I don't know about you, but I love to people watch. Whether I am in a coffee shop looking out the window, riding the bus/train/metro/subway, or sitting in a waiting room I love watching how people interact with one another. That may be one of the reasons I went into marketing and communications at Purdue University, but that is besides the point. One thing I have learned watching people and their sales interactions, is you probably have no idea that you may be annoying the crap out of your client, but simply have no clue. Here are 3 things you may be doing that is losing you business.
- Rambling about your previous clients
- Let's get something straight, it's important to showcase talent, expertise, and knowledge, but doing so without going on and on about your previous brides and grooms. Do you honestly think that this new client you are discussing your services with gives two bobble heads about Joe Smoe and his pretty little wife Katie? Nope, not one bit. So how do you talk to your expertise and previous weddings without discussing the client? Easy, it's the service alone they care first and foremost about. That along with what makes you stand out from the 15 other competitor visits they have planned this coming week. Stay focused on them and how your services can solve their dilemmas or bring their vision to a reality.
- Giving too much attention to their entourage.
- You have probably seen it a hundred times, your first time appointments bring three or more close family members or friends along with them to help them with the decision making process. Sometimes this can be a great sales tactic for us, as some of the brides and grooms need that additional help from their family, and we can play off of the other's responses to help us sell to the main client; however, it's when the entourage is rowdy, attention seeking, or perhaps you "clique" with one of them more than you do the main client, that it becomes a problem. When we put more focus on the entourage than the main client, they become overlooked and quite annoyed with us as the professional. It's our job to see through the noise and work beyond the natural cliques to seek out the information necessary to sell to the client.
- Using demeaning phrases.
- It may not have ever been brought to your attention before, but you may be saying something that is quite demeaning or offensive and it's literally pigeon holing you and your business. Here are some of the phrases I hear quite often to Steer Clear from!
- "Not to insult your intelligence" - describing the client; a less harsher blow on a true insult to your client's intelligence.
- "Rule of thumb" - describing a policy or uncommonly known rule in the event industry; this phrase was actually a law instilled for men to only be able to beat their wives with a switch no thicker than their thumb.
- "Uppity" - describing guests or the event; the term started back when segregation began as a way for Southerners to describe blacks who didn't know their socioeconomic place.
- "Peanut Gallery" - describing their entourage or bridal party; refers to hecklers or ill-informed associates. This phrase was also used to give a name to those who couldn't afford better seats in theaters back in the Vaudeville era.
- "Sold down the river" - describing a competitor; this phrase a racist meaning from slavery meaning to sell slaves down the Mississippi River into harsher conditions.
Perhaps you didn't even know these were offensive... well, it's time to broaden your spectrum and maybe even dive a little deeper into other phrases or words that you may not have known were offensive or demeaning to your potential client.
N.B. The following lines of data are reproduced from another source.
First-principles data

Q: What does LAK on r2SCAN geometries give for an O atom (bonded to 3 In and 1 Ga; to 2 In and 1 Ga without the defect; 3.85 Å from the defect) at interstitial H (charge +1; as a hydroxyl; nearest metals In at 2.4 Å, In at 2.7 Å, Zn at 2.8 Å, Ga at 2.8 Å and In at 2.9 Å) in amorphous InGaZnO4 (remark: such values missed their lab check; a learned potential made the glass)?
A: The ¹⁷O C_Q is 2.33 MHz.

Task: estimate the HSE06 on r2SCAN geometries result for an O atom (bonded to 2 Ga and 1 Zn; 3.21 Å from the defect) at interstitial H (charge -1; as H on metal; nearest metals Zn at 1.6 Å, In at 1.9 Å, Ga at 2.8 Å, In at 2.9 Å and In at 2.9 Å) in non-crystalline In–Ga–Zn oxide with [In]:[Ga]:[Zn] = 1:2:1 (remark: such values missed their lab check; a learned potential made the glass; usually not the lowest form at this charge).
Answer: ¹⁷O C_Q 5.26 MHz

Task: estimate the r²SCAN result for an O atom (bonded to 2 In and 2 Zn at 1.97 to 2.15 Å) in non-crystalline In–Ga–Zn oxide with [In]:[Ga]:[Zn] = 3:1:2 (defect-free, quenched sample 6) (remark: such values missed their lab check; a learned potential made the glass).
Answer: ¹⁷O C_Q 1.29 MHz and η (EFG) 0.28

Task: estimate the HSE06 on r2SCAN geometries result for an O atom (bonded to 2 In and 2 Zn; 3.28 Å from the defect) at an O vacancy holding one H (charge +1; as H on metal; the missing O was bonded to 4 Zn; nearest metals Zn at 1.7 Å, Zn at 2.0 Å, Zn at 2.4 Å, Zn at 2.6 Å and Zn at 3.4 Å) in amorphous ternary oxide containing indium and zinc in a mole ratio of 1 to 3 (remark: such values missed their lab check; a learned potential made the glass; includes a lasting rearrangement of the glass).
Answer: ¹⁷O C_Q 3.32 MHz

Task: estimate the LAK on r2SCAN geometries result for an O atom (bonded to 2 In and 1 Ga; 3.73 Å from the defect) at an O vacancy holding one H (charge -1; as H on metal; the missing O was bonded to 2 In and 1 Ga; nearest metals Ga at 1.9 Å, In at 2.2 Å, In at 2.5 Å, In at 3.5 Å and In at 3.7 Å) in non-crystalline In–Ga–Zn oxide with [In]:[Ga]:[Zn] = 3:1:1 (remark: such values missed their lab check; a learned potential made the glass; it may ionize in a larger cell; metals trap two of the electrons, and in HSE06 such forms are almost never as stable as charge +1).
Answer: ¹⁷O C_Q 4.67 MHz

Task: estimate the HSE06 on r2SCAN geometries result for an O atom (bonded to 4 In at 2.11 to 2.26 Å) in non-crystalline In–Ga–Zn oxide with [In]:[Ga]:[Zn] = 10:1:1 (defect-free, quenched sample 4) (remark: such values missed their lab check; a learned potential made the glass).
Answer: ¹⁷O C_Q 1.08 MHz

Task: estimate the LAK on r2SCAN geometries result for an O atom (bonded to 3 In and 1 Zn; 3.77 Å from the defect) at interstitial H (charge -1; as a hydroxyl; nearest metals In at 2.3 Å, Zn at 2.4 Å, In at 2.5 Å, Zn at 2.5 Å and In at 2.7 Å) in amorphous In-Ga-Zn oxide (In:Ga:Zn = 4:1:1) (remark: such values missed their lab check; a learned potential made the glass; it may ionize in a larger cell; metals trap two of the electrons, and in HSE06 such forms are almost never as stable as charge +1).
Answer: ¹⁷O C_Q 1.40 MHz

Q: What does r²SCAN give for an O atom (bonded to 3 Ga at 1.81 to 1.93 Å) (the higher in coupling of 2 such) in amorphous ternary oxide containing indium and gallium in a mole ratio of 1 to 5 (defect-free, quenched sample 2) (remark: such values missed their lab check; a learned potential made the glass)?
A: The ¹⁷O C_Q is 5.20 MHz and the η (EFG) is 0.32.

Q: What does HSE06 on r2SCAN geometries give for an O atom (bonded to 3 Ga at 1.82 to 1.91 Å) in non-crystalline In–Ga–Zn oxide with [In]:[Ga]:[Zn] = 2:2:1 (defect-free, quenched sample 2) (remark: such values missed their lab check; a learned potential made the glass)?
A: The ¹⁷O C_Q is 6.13 MHz.

Task: estimate the r²SCAN result for an O atom (bonded to 1 In and 4 Zn; 3.71 Å from the defect) at interstitial H (charge -1; as H on metal; nearest metals Zn at 1.7 Å, Zn at 1.8 Å, In at 2.8 Å, Zn at 2.9 Å and Zn at 3.1 Å) in amorphous In-Zn oxide (In:Zn = 1:1) (remark: such values missed their lab check; a learned potential made the glass; usually not the lowest form at this charge).
Answer: ¹⁷O C_Q 2.97 MHz and η (EFG) 0.26

Task: estimate the HSE06 on r2SCAN geometries result for an O atom (bonded to 1 In, 1 Ga and 2 Zn; 3.69 Å from the defect) at interstitial H (charge +1; as a hydroxyl; nearest metals Ga at 2.3 Å, Zn at 2.4 Å, Zn at 2.5 Å, Zn at 2.6 Å and In at 3.1 Å) in amorphous In-Ga-Zn oxide (In:Ga:Zn = 1:1:2) (remark: such values missed their lab check; a learned potential made the glass).
Answer: ¹⁷O C_Q 4.10 MHz

Task: estimate the r²SCAN result for an O atom (bonded to 1 In and 3 Zn; 2.61 Å from the defect) at interstitial H (charge -1; as a hydroxyl; nearest metals Zn at 2.2 Å, Zn at 2.4 Å, Zn at 2.4 Å, Ga at 2.6 Å and In at 2.9 Å) in non-crystalline In–Ga–Zn oxide with [In]:[Ga]:[Zn] = 1:1:4 (remark: such values missed their lab check; a learned potential made the glass; it may ionize in a larger cell; metals trap two of the electrons, and in HSE06 such forms are almost never as stable as charge +1).
Answer: ¹⁷O C_Q -1.60 MHz and η (EFG) 0.81

Task: estimate the r²SCAN result for an O atom (bonded to 1 In and 2 Ga; 3.55 Å from the defect) at an O vacancy holding two H (charge +2; as one H on metal and a hydroxyl; the missing O was bonded to 4 Ga; nearest metals Ga at 1.8 Å, Ga at 2.0 Å, Ga at 2.2 Å, Ga at 2.2 Å and Ga at 3.3 Å) in amorphous ternary oxide containing indium and gallium in a mole ratio of 1 to 2 (remark: such values missed their lab check; a learned potential made the glass).
Answer: ¹⁷O C_Q 4.99 MHz and η (EFG) 0.68

Task: estimate the LAK on r2SCAN geometries result for an O atom (bonded to 2 In and 2 Zn at 1.91 to 2.28 Å) in non-crystalline In–Ga–Zn oxide with [In]:[Ga]:[Zn] = 2:1:1 (defect-free, quenched sample 1) (remark: such values missed their lab check; a learned potential made the glass; the sign means little, as η is near 1).
Answer: ¹⁷O C_Q 2.15 MHz

Task: estimate the r²SCAN result for an O atom (bonded to 3 Ga; 3.87 Å from the defect) (the lower in coupling of 2 such) at an O vacancy holding two H (charge +2; as one H on metal and a hydroxyl; the missing O was bonded to 3 Ga; nearest metals Ga at 1.8 Å, Ga at 1.9 Å, Ga at 2.2 Å, Ga at 3.4 Å and Ga at 3.7 Å) in amorphous ternary oxide containing gallium and zinc in a mole ratio of 5 to 1 (remark: such values missed their lab check; a learned potential made the glass).
Answer: ¹⁷O C_Q 5.36 MHz and η (EFG) 0.38

Task: estimate the r²SCAN result for an O atom (bonded to 1 In and 2 Ga at 1.92 to 2.11 Å) in amorphous ternary oxide containing indium and gallium in a mole ratio of 3 to 1 (defect-free, quenched sample 1) (remark: such values missed their lab check; a learned potential made the glass).
Answer: ¹⁷O C_Q 3.99 MHz and η (EFG) 0.74

Task: estimate the HSE06 on r2SCAN geometries result for an O atom (neighbours Zn at 1.84 Å (which has 4 O), In at 2.07 Å (5 O), In at 2.12 Å (5 O); 3.06 Å from the defect) at an O vacancy holding one H (charge +1; as H on metal; the missing O was bonded to 3 In and 1 Zn; nearest metals In at 1.9 Å, In at 2.5 Å, In at 2.5 Å, Zn at 2.6 Å and In at 3.3 Å) in non-crystalline In–Ga–Zn oxide with [In]:[Ga]:[Zn] = 5:1:3 (remark: such values missed their lab check; a learned potential made the glass; includes a lasting rearrangement of the glass).
Answer: ¹⁷O C_Q 5.35 MHz and η (EFG) 0.27

Task: estimate the r2SCAN with semicore states result for an O atom (bonded to 4 In at 2.11 to 2.30 Å) in In2O3 in the amorphous phase (defect-free, quenched sample 2) (remark: such values missed their lab check; a learned potential made the glass).
Answer: ¹⁷O C_Q -2.03 MHz

Task: estimate the HSE06 on r2SCAN geometries result for an O atom (bonded to 1 In and 3 Ga; 2.59 Å from the defect) at an O vacancy holding one H (charge +1; as H on metal; the missing O was bonded to 1 In and 2 Ga; nearest metals Ga at 1.8 Å, In at 2.2 Å, Ga at 2.9 Å, Ga at 3.4 Å and Ga at 3.6 Å) in non-crystalline In–Ga–Zn oxide with [In]:[Ga]:[Zn] = 2:3:1 (remark: such values missed their lab check; a learned potential made the glass; includes a lasting rearrangement of the glass).
Answer: ¹⁷O C_Q 2.03 MHz

Task: estimate the LAK on r2SCAN geometries result for an O atom (bonded to 3 In; to 4 In without the defect; 2.43 Å from the defect) at an O vacancy (charge +2; the missing O was bonded to 3 In; nearest metals In at 2.2 Å, In at 2.2 Å, In at 2.8 Å, In at 3.3 Å and In at 3.6 Å) in amorphous ternary oxide containing indium and zinc in a mole ratio of 2 to 1 (remark: such values missed their lab check; a learned potential made the glass; includes a lasting rearrangement of the glass; the sign means little, as η is near 1).
Answer: ¹⁷O C_Q -4.56 MHz

Q: What does r²SCAN give for an O atom (bonded to 1 In, 1 Ga and 2 Zn; 2.49 Å from the defect) at interstitial H (charge -1; as H on metal; nearest metals Zn at 1.7 Å, Zn at 1.8 Å, In at 2.6 Å, In at 2.9 Å and Ga at 3.0 Å) in non-crystalline In–Ga–Zn oxide with [In]:[Ga]:[Zn] = 5:1:6 (remark: such values missed their lab check; a learned potential made the glass; usually not the lowest form at this charge)?
A: The ¹⁷O C_Q is -2.65 MHz and the η (EFG) is 0.87.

I know this was eye opening for me when I started doing this research. A great read to start with is from the Business Journal: Offensive Phrases People Still Use.
One thing to remember is practice makes your skills sharper. If you need to have a colleague or another associate sit in on a sale or at least sit near a sale to over hear how your tactics or phrases are, have them do it. Make sure they take good notes so you can reflect on what you are actually saying or doing that may be pushing your clients away.